My responses to you will be less baffling if you bear in mind that, as I have stated before, I regard you as being an idiotic troll. Of course, I cannot be certain that you are a troll. It may be simply that you have glue for brains.

You say that you are ‘as much a supporter of Esperanto’ as I am, but I am under no obligation to believe you. If you think otherwise, you are succumbing to the Intentional Fallacy.

You imply that the ‘realist’ stance is the right one, at least with regard to Esperanto, but I side with the saying that says that nothing was ever accomplished by a reasonable man.

nornen (프로필 보기) 2017년 3월 5일 오전 6:38:55

wikipedia:The tragedy of the commons is an economic theory of a situation within a shared-resource system where individual users acting independently according to their own self-interest behave contrary to the common good of all users by depleting or spoiling that resource through their collective action.
Speaking about Esperanto, which resource exactly is being depleted or spoiled?

Vestitor (프로필 보기) 2017년 3월 5일 오후 12:28:18

mkj1887:

My responses to you will be less baffling if you bear in mind that, as I have stated before, I regard you as being an idiotic troll. Of course, I cannot be certain that you are a troll. It may be simply that you have glue for brains.

You say that you are ‘as much a supporter of Esperanto’ as I am, but I am under no obligation to believe you. If you think otherwise, you are succumbing to the Intentional Fallacy.

You imply that the ‘realist’ stance is the right one, at least with regard to Esperanto, but I side with the saying that says that nothing was ever accomplished by a reasonable man.
I knew it already. You seem to fall back on this slur of 'troll' every time I've questioned what you feel are profound posts.

You must have seen in the other thread that you've misunderstood how an intentional fallacy works? It's necessary to actually be familiar with the workings of something before one invokes it in the rush to appear clever. This is, after all, only an appearance of cleverness. I don't expect you to acknowledge it, just more cries of 'troll!'

Your final 'saying' is quite fitting. You want to accomplish something and you're unreasonable. I could have told you that. From what I've seen, I'm afraid your peculiar vision of Esperanto - replete with spurious and tenuous faux intellectual connections - borders on esoteric crankery.
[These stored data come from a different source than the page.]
Computed values

Crystal & Symmetry & Case & Method & Remark & Result \\
\hline
a-InGaZnO4 at a low density of 5.24 g/cm³ & - & O atom (neighbours Zn at 1.97 Å (which has 4 O), Zn at 1.98 Å (4 O), In at 2.15 Å (5 O), In at 2.22 Å (6 O); 2.53 Å from the defect) at an O vacancy (charge +1; the missing O was bonded to 2 In and 1 Zn; nearest metals In at 2.0 Å, In at 2.0 Å, Zn at 2.2 Å, Zn at 3.1 Å and Ga at 3.1 Å) & LAK on r2SCAN geometries & not checked against measurements; a learned potential made the glass; this form is never the stable one in HSE06 & ¹⁷O a_iso -66.5 MHz; ¹⁷O hyperfine principal value (smallest in magnitude) -55.6 MHz; oxygen-17 principal hyperfine parameter A of intermediate magnitude -55.9 MHz; largest-magnitude ¹⁷O A-tensor principal component -88.0 MHz \\
gaseous Ta(NEtMe)2 & - & name: bis(ethylmethylamido)tantalum & binary-encounter-Bethe (BEB) theory on Hartree-Fock orbitals with an ωB97M-V threshold & not checked against measurements; Hartree-Fock's electronic state may differ from DFT's & total EI cross section (50 eV) 25.2 Å²; total EI cross section (70 eV) 26.4 Å²; total EI cross section (100 eV) 25.5 Å²; total EI cross section (200 eV) 20.1 Å²; total EI cross section (500 eV) 11.7 Å²; total EI cross section (1000 eV) 7.09 Å² \\
Mo & Im-3m & Ag on Mo's site at the 1/2⟨111⟩ screw dislocation, Burgers vector 1/2⟨111⟩, line along ⟨111⟩, one defect per 8.1 Å of line & DFT-PBEsol & - & shortest interatomic distance to Ag in the bulk crystal 2.76 Å; Löwdin charge of Ag in the bulk 0.55 e \\
gaseous OsO2Cl2⁻ & - & doublet, anion of: dichlorodioxoosmium & ωB97X-D3(BJ) & - & energy of zero-point vibrations 0.205 eV; ω_min (harmonic) 60 cm^-1; maximum harmonic wavenumber ν̃_max 1000 cm^-1 \\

freestanding Hf0.5Zr0.5O2 membrane with (101) faces and 8 cation layers, derived from the tetragonal P42/nmc polymorph, Miller indices referred to a 3.6 × 3.6 × 5.2 Å cell, alternating Hf and Zr planes, clean surface / r2SCAN+rVV10 (remark: not checked against measurements) / surface stress along the 7.16 Å cell edge (tensile positive): 5.64 N/m / tension-positive surface stress at right angles to the cell's 7.16 Å side: 4.77 N/m / absolute shear surface stress along the 7.16 Å lattice vector: 0.08 N/m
Simulation summary

Calculations on Al3PAs2 in P3m1 with r2SCAN yield a bulk modulus of 81 GPa.
Calculations on a two-dimensional structure of CdI2-type HfS₂ (2-layer-thick film) with HSE06@PBE yield a calculated smallest direct gap of 3.041 eV.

Vestitor (프로필 보기) 2017년 3월 5일 오후 12:39:45

nornen:
Speaking about Esperanto, which resource exactly is being depleted or spoiled?
Yes. It's perhaps the pertinent question to ask. The whole enquiry and 'problem' seems to me to be fictitious. I suspect that it is the mere application of an exciting-sounding piece of 'theory' where it has no relevance.

mkj1887 (프로필 보기) 2017년 3월 5일 오후 3:49:06

nornen:
wikipedia:The tragedy of the commons is an economic theory of a situation within a shared-resource system where individual users acting independently according to their own self-interest behave contrary to the common good of all users by depleting or spoiling that resource through their collective action.
Speaking about Esperanto, which resource exactly is being depleted or spoiled?
If neither Esperanto nor your language is one of those in the instructions, then you are left with the difficult task of using one of those languages to read the instructions, but if Esperanto is one of the languages of the instructions, then the barrier between you and reading the instructions is much less. In the former case the ‘spoilage’ consists of the loss of production that you could have engaged in instead of the time-consuming task of learning another ethnic language. The world is thus materially poorer because of the language barrier, and significantly so, because this scenario is repeated many millions of times on a daily basis.